Jane and I ran our Keeping up to date workshop for acdemic staff a couple of weeks ago and were exploring vaious tools to fill the gap Google Reader will leave. We surveyed library and CLT staff beforehand to get a picture of tools being used. We tried out several, all of which are offering easy ways to import Google Reader feeds.
The class went well with lots of discussion. None of the attendees had set up feeds so were able to try out those that suited their piurpose and access route (PC/tablet/smartphone). Netvibes for those on PCs and Feedly for tablets were used as starting points. The session was very lively with staff evaluating the tools as they set them. Bringing their own devices enhanced the workshop as it enabled evaluation of the tools and whether fit for purpose and device of choice.

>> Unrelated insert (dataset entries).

1. In2PBr [Pmn21], 2D sheet, 1 layer: PBE+D3(BJ) ionization energy 5.55 eV
2. (110)-oriented chalcopyrite MgSnAs2 surface [I-42d], 4.3 Å film: LDA ionization energy 5.57 eV
3. (11-20)-oriented AlInO3 surface [R3c], 10.4 Å film: PBE+D3(BJ) ionization energy 6.73 eV
4. (100)-oriented TiSiO4 surface [Cmmm], 6.3 Å film: PBE ionization energy 7.76 eV
5. (010)-oriented ordered Mg0.2Cd0.8S0.2Te0.8 surface [Cm], 6.9 Å film: LDA ionization energy 5.66 eV
6. (10-10)-oriented B4 MgO surface, 14.3 Å film: PBE ionization energy 5.19 eV; vs experiment: MgO (Fm-3m): ionisation energy 9.1 eV (UPS)
7. Ge2S3Se, Te substituting for S (site 2 of 3) in a sheet, 1 in 18: PBE (remark: doubtful) ionization energy 5.95 eV
8. InGaO3 [R-3], (0001) surface, 9.3 Å film: LDA ionization energy 6.60 eV
9. rutile (TiO2), (110) surface plane, 9.6 Å film: r²SCAN+rVV10 ionization energy 7.72 eV; vs experiment: ionisation energy 8.2 eV ((110) face)
10. (100)-oriented HInO2 surface [Pmn21], 10.0 Å film: PBE ionization energy 6.49 eV
11. (010)-oriented In2GaAsSb2 surface [Imm2], 6.6 Å film: HSE06+D3(BJ) ionization energy 4.97 eV
12. alpha-SnSe, 2D sheet, 2 layers: HSE06@PBE ionization energy 4.65 eV; vs experiment: SnSe (orthorhombic (GeS-type, Pnma)): ionisation energy 4.92 eV ((100) face, XPS secondary cut-off)
13. (010)-oriented ordered PbZr0.5Ti0.5O3 surface [Amm2], 12.0 Å film: PBEsol ionization energy 5.48 eV
14. (100)-oriented La4N2S3 surface [Pnnm], 10.2 Å film: LDA (remark: doubtful: the cells may differ in a second way, such as a distortion that only some of them made, so their differences needn't come from the stated change) ionization energy 4.43 eV
15. (11-20)-oriented KHgSb surface [P63/mmc], 4.8 Å film: PBEsol ionization energy 3.54 eV
16. GeSb2STe3, sheet: PBE (remark: doubtful) ionization energy 4.87 eV
17. Ga3PAs2 [Imm2], (010) surface, 12.0 Å film: LDA ionization energy 5.04 eV
18. Ba2CdAs2 [Cmc21], (100) surface, 6.8 Å film: PBEsol ionization energy 3.45 eV
19. (010)-oriented SnGeSiN4 surface [P21/m], 7.9 Å film: PBE+D3(BJ) ionization energy 5.64 eV
20. (110)-oriented zinc blende GaSb surface, 6.6 Å film: HSE06 ionization energy 4.97 eV; vs experiment: ionisation energy 4.91 eV ((110) face)
21. GeAsSe [Pnna], sheet, 3 layers: PBEsol+D3(BJ) ionization energy 5.30 eV
22. (110)-oriented ordered InP0.5As0.5 surface [I-42d], 8.6 Å film: PBEsol ionization energy 5.03 eV
23. NaNO2 [Imm2], (010) surface, 10.8 Å film: PBEsol ionization energy 6.27 eV
24. zinc-blende SiGe [F-43m], (110) surface, 7.9 Å film, hydrogen-capped: HSE06@PBE ionization energy 4.93 eV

Search alerts and search feeds from resources such as Summon, Business Source Complete, IBSS, Scopus etc. are not possible to set up from all of the services – we found The Old Reader and Netvibes best for these.
I am finding that I am using more than one feed reader currently depending on the content that I am keeping up with – Flipboard and Feedly on my tablet but The Old Reader on PC particularly for database search alerts. I have yet to see if one takes over and becomes the norm. The latest slides and workbook are in the Moodle Digital Literacy programme.
Popular tools were:
Feedly – requires a browser plug in, easy to transfer feeds from Google Reader; app for Android or iPad/iPhone user friendly; web version also good for organising and viewing feeds. It is possible to add content through the app version as well as on the web version.
Netvibes – this was tried by a few including myself. Enables a choice fo display formats for feeds. It is easy to add new feeds and also pre-formatted feeds or widgets e.g. newspapers, news sites. You can have anumber of tabs which work like the folders in Google Reader. There is no app but it views well on an iPad.
The Old Reader – I had read about this one but only tried it on the day of the wrokshop but I actually find this one very comfortable probably because I think that it is the most like Google Reader to manage. There is no app for tablets or mobiles.
Flipboard – I and several others are using this. I have been using it on an iPad. It is very visual and like a magazine. Feeds from Google Reader can be imported as can Twitter and any other blog or news site. Images of websitess or videos mentioned on Twitter etc. are displayed. It is easy to share and tweet any items of interest to others.
Zite – looks to have a good looking app. “It looks at your various social media profiles and presents a magazine style layout (like Flipboard) that consists of interesting articles that aren’t necessarily in your twitter/Google reader feeds. It learns quickly.”
Newsblur – I used this for a few weeks on both PC and tablet. It works for feeds of all types including databases search feeds. I prefer the interfaces of The Old Reader, Feedly and Flipboard.
Twitter – some are using Twitter as the main tool for keeping up to date, however others prefer feed readers to enable them to read in their own time rather than having to constantly monitor Twitter to spot items.
Google Alerts – some are using these extensively to see mentions of certain terms – I have one for “information literacy” which brings to attention items not necessariy picked up through other feeds.
If you write blogs using Blogger and WordPress then you can subscribe / follow other blogs using the ‘Blogs I follow’ features.
Tools not tried – Google Currents, Google + communities, YouTube subscriptions, Reddit (video about what it is), Firefox plugins Brief and Bamboo.
Thanks to everyone who sent their comments to us. There is definitely scope for sharing of practice and tips amongst us.